Our financial statements include the accounts of Newfield Exploration Company, a Delaware
corporation, and its subsidiaries. We proportionately consolidate our interests in oil and gas
exploration and production ventures and partnerships in accordance with industry practice. All
significant intercompany balances and transactions have been eliminated. Unless otherwise specified
or the context otherwise requires, all references in these notes to Newfield, we, us or our
are to Newfield Exploration Company and its subsidiaries.
These unaudited consolidated financial statements reflect, in the opinion of our management,
all adjustments, consisting only of normal and recurring adjustments, necessary to state fairly our
financial position as of, and results of operations for, the periods presented. These financial
statements have been prepared in accordance with the instructions to Form 10-Q and, therefore, do
not include all disclosures required for financial statements prepared in conformity with
accounting principles generally accepted in the United States of America. Interim period results
are not necessarily indicative of results of operations or cash flows for a full year.
These financial statements and notes should be read in conjunction with our audited
consolidated financial statements and the notes thereto included in our annual report on Form 10-K
for the year ended December 31, 2007.
In September 2007, we entered into an agreement to sell all of our interests in the U.K. North
Sea for $511 million in cash. As a result of this agreement, the historical results of operations
and financial position of our U.K. North Sea operations are reflected in our financial statements
as discontinued operations. This reclassification affects the presentation of our prior period
financial statements. In October 2007, we closed and recorded a gain of $341 million. See Note
13, Discontinued Operations. Except where noted, discussions in these notes relate to our
continuing operations only.
Dependence on Oil and Gas Prices
As an independent oil and gas producer, our revenue, profitability and future rate of growth
are substantially dependent on prevailing prices for natural gas and oil. Historically, the energy
markets have been very volatile, and there can be no assurance that oil and gas prices will not be
subject to wide fluctuations in the future. A substantial or extended decline in oil or gas prices
could have a material adverse effect on our financial position, results of operations, cash flows
and access to capital and on the quantities of oil and gas reserves that we can economically
produce.
Use of Estimates
The preparation of financial statements in accordance with accounting principles generally
accepted in the United States of America requires our management to make estimates and assumptions
that affect the reported amounts of assets and liabilities, disclosure of contingent assets and
liabilities at the date of the financial statements, the reported amounts of revenues and expenses
during the reporting period and the reported amounts of proved oil and gas reserves. Actual results
could differ from these estimates. Our most significant financial estimates are based on our proved
oil and gas reserves.
Investments
Investments consist of auction rate securities classified as available-for-sale.

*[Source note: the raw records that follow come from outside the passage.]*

DFT results

Within DFT (PBE), Mn3ZnN in Pm-3m (remark: not the ground state) is found to have a density of states within about 0.2 eV of the Fermi energy of 0.830 states/eV per atom, a spin polarisation near the Fermi level of -21.75 % and a maximum spin magnetic moment on a single atom of 1.422 Bohr magnetons. Experimentally, Mn3ZnN (Pm-3m) has an ordered moment of 1 μB (cubic, for Mn, 4.2 K, Mn II site).

Within GFN1-xTB (tight binding), platinum disulfide in P-3m1 is found to have an atomic volume of 16.2 A^3/atom. In the lab, PtS2 (P-3m1) shows a volume of 18.26 Å³/atom (diffraction).

Mg2CdZnO4 in P3m1 (+1.2% biaxial strain in the (11-20) plane) was studied in HSE06@PBE, where its calculated Eg equals 2.08 eV.

Within DFT (PBE), Li2 Nb1 Ni3 O8 in P6_3mc is found to have an atomic volume of 10.0 A^3/atom.

Within PET-OMAD-S (machine-learned potential), rhombohedral perovskite lanthanum aluminate (at 2 GPa) is found to have an atomic volume of 10.9 A^3/atom. In experiments on LaAlO3 (R-3c) at ambient pressure, the volume is 10.85 Å³/atom (diffraction).

Hf1 O6 Sr2 Ti1 in Amm2 (-0.75% biaxial strain in the (001) plane) was studied in DFT (r2SCAN), where its a-axis length equals 7.900 Å, its length of lattice vector b equals 5.669 Å, its cell parameter along the c axis equals 5.773 Å, its crystal density equals 6.391 g cm⁻³, its average distance from each atom to its closest neighbor equals 2.085 Å and its shortest O nearest-neighbour distance equals 1.871 Å.

Within AM05, Fe2 Ni3 Pt2 in I4/mmm is found to have a net spin moment of 0.86 μB/atom.

Al1 As1 Ga1 Sb1 in R3m was studied in PBE+D4, where its ΔHf equals -0.18 eV/atom.

C4 Ge4 Hf3 Si5 in Pm was studied in PET-OMAD-S (machine-learned potential), where its Hill-averaged shear modulus GH equals 48.75 GPa and its isotropic Young's modulus in the Voigt–Reuss–Hill (VRH) scheme equals 128.8 GPa.

Ge2 Hf1 O8 Zr1 in I-4m2 was studied in PBE0@PBE, where its calculated min. direct gap equals 6.601 eV.

CuAu-ordered InGaP2 in P-4m2 was studied in DFT (PBE) (remark: without LO-TO splitting), where its highest-frequency Γ mode without LO–TO splitting equals 326 cm-1. As measured, InGaP2 (alloy, F-43m) has a highest zone-centre phonon of 372 cm⁻¹ (infrared transmission).

A two-dimensional crystal of germanium selenide was studied in HSE06@PBE, where its calculated min. direct gap equals 1.248 eV.

Within GW (G0W0@PBE), cubic perovskite lead metastannate in Pm-3m is found to have a calculated Eg of 2.57 eV. In experiments on PbSnO3 (Fd-3m), the band gap is 2.8 eV (powder, UV-vis diffuse reflectance).

In1 O9 Tl1 V4 in C2/m was studied in PBE+U, where its net spin moment equals 0.27 μB/atom.

Within DFT (PBEsol), Zn2AgBiO4 in Pmc21 (+1.5% biaxial strain in the (001) plane) is found to have a density of states within about 0.4 eV of the Fermi energy of 0.316 states/eV per atom, an E(ε) − E(0) of 3.013 meV/atom and an avg. in-plane stress (+ = tension) of 2.534 GPa.

BST50 in I4mm was studied in DFT (r2SCAN), where its calculated min. direct gap equals 2.246 eV. Measurements on BaSrTi2O6 (alloy, Pm-3m) find a smallest direct gap of 3.96 eV (film, optical transmittance).

Within DFT (LDA), a two-dimensional crystal of Se1 Ta1 Te1 (remark: doubtful: it includes the strain energy of another functional's geometry) is found to have a ΔHf of -0.50 eV/atom.

Within rev-vdW-DF2+U, F4 K1 Na1 Ni1 in I4mm is found to have a net spin moment of 0.29 μB/atom.

Within PET-OMat-S+D3(BJ) (machine-learned potential), Pb1 Te2 Zn1 in P-6m2 (at 1 GPa) is found to have an atomic volume of 34.1 A^3/atom.

Within HSE06@PBE, Al1 Ga1 N2 in P3m1 (-2% biaxial strain in the (0001) plane) is found to have a calculated Eg of 4.30 eV.

Pb3CdTe4 in R-3m was studied in GFN1-xTB (tight binding), where its bulk modulus B equals 77 GPa.

Within PET-OMat-S (machine-learned potential), Au1 Cu1 Pd1 Sn1 in Pmm2 (remark: without LO-TO splitting) is found to have a highest-frequency Γ mode without LO–TO splitting of 176 cm-1.

F9 Mg3 Mn1 Rb1 in P-6c2 was studied in PBE+U, where its a-axis length equals 7.343 Å and its cell parameter along the c axis equals 11.40 Å.

diplatinum silicide in I4/mmm (-0.5% biaxial strain in the (001) plane) was studied in DFT (PBE) (remark: without LO-TO splitting), where its highest-frequency Γ mode without LO–TO splitting equals 335 cm-1.

Within DFT (PBE), Mo1 Nb1 in Cmmm is found to have a crystal density of 9.333 g cm⁻³, an average distance from each atom to its closest neighbor of 2.780 Å, an a-axis length of 3.229 Å, a length of lattice vector b of 4.599 Å, a cell parameter along the c axis of 4.525 Å and a mean Nb-site bond distance (CN = 14) of 2.980 Å.

Fe1 Ni1 in Fd-3m was studied in SevenNet-0 (machine-learned potential), where its ΔHf equals -0.02 eV/atom.

Ti2CO2 in I-4m2 (at 9 GPa) was studied in GLLB-SC, where its calculated Eg equals 1.63 eV.

Br1 Li4 N1 in P-43m was studied in DFT (PBEsol), where its electron effective mass m* equals 0.28 m₀.

Co1 Pd1 Pt1 in I4mm was studied in EAM (force field), where its atomic volume equals 13.6 A^3/atom.

VPt3Se8 in P2/m was studied in DFT (LDA), where its density of states within about 0.4 eV of the Fermi energy equals 0.427 states/eV per atom, its spin polarisation near the Fermi level equals 47.82 % and its maximum spin magnetic moment on a single atom equals 1.344 Bohr magnetons.

Within GFN1-xTB (tight binding), Co3 Ru1 Si8 in Pmmm is found to have a Hill-averaged shear modulus GH of 36.77 GPa and an isotropic Young's modulus in the Voigt–Reuss–Hill (VRH) scheme of 102.5 GPa.

Within DFT (PBEsol), GeSnO4 in P-6m2 is found to have a calculated Eg of 2.00 eV.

Accordingly, unrealized gains and losses and the related deferred income tax effects are excluded
from earnings and reported as a separate component of stockholders equity. Although our auction
rate securities generally have contractual maturities of more than 25 years, the underlying
interest rates on such securities are scheduled to reset every 7-28 days. Therefore, these auction
rate securities are generally priced and subsequently trade as short-term investments because of
the interest rate reset feature. As a result, we have classified our auction rate securities as
short-term investments in the accompanying balance sheet. Realized gains or losses are computed
based on specific identification of the securities sold. We realized interest income on our
investment securities for the three months ended March 31, 2008 of $2 million.
5
NEWFIELD EXPLORATION COMPANY
NOTES TO CONSOLIDATED FINANCIAL STATEMENTS (Continued)
Foreign Currency
The functional currency for all of our foreign operations is the U.S. dollar. Gains and losses
incurred on currency transactions in other than a countrys functional currency are recorded under
the caption Other income (expense) Other on our consolidated statement of income.
Inventories
Inventories primarily consist of tubular goods and well equipment held for use in our oil and
gas operations and oil produced in our operations offshore Malaysia and China but not sold.
Inventories are carried at the lower of cost or market. Crude oil from our operations offshore
Malaysia and China is produced into floating production, storage and off-loading vessels and sold
periodically as barge quantities are accumulated. The product inventory consisted of approximately
242,000 barrels and 480,000 barrels of crude oil valued at cost of $8 million and $17 million at
March 31, 2008 and December 31, 2007, respectively. Cost for purposes of the carrying value of oil
inventory is the sum of production costs and depreciation, depletion and amortization expense.
Accounting for Asset Retirement Obligations
If a reasonable estimate of the fair value of an obligation to perform site reclamation,
dismantle facilities or plug and abandon wells can be made, we record a liability (an asset
retirement obligation or ARO) on our consolidated balance sheet and capitalize the present value of
the asset retirement cost in oil and gas properties in the period in which the retirement
obligation is incurred. In general, the amount of an ARO and the costs capitalized will be equal to
the estimated future cost to satisfy the abandonment obligation assuming the normal operation of
the asset, using current prices that are escalated by an assumed inflation factor up to the
estimated settlement date, which is then discounted back to the date that the abandonment
obligation was incurred using an assumed cost of funds for our company. After recording these
amounts, the ARO is accreted to its future estimated value using the same assumed cost of funds and
the additional capitalized costs are depreciated on a unit-of-production basis within the related
full cost pool. Both the accretion and the depreciation are included in depreciation, depletion and
amortization on our consolidated statement of income.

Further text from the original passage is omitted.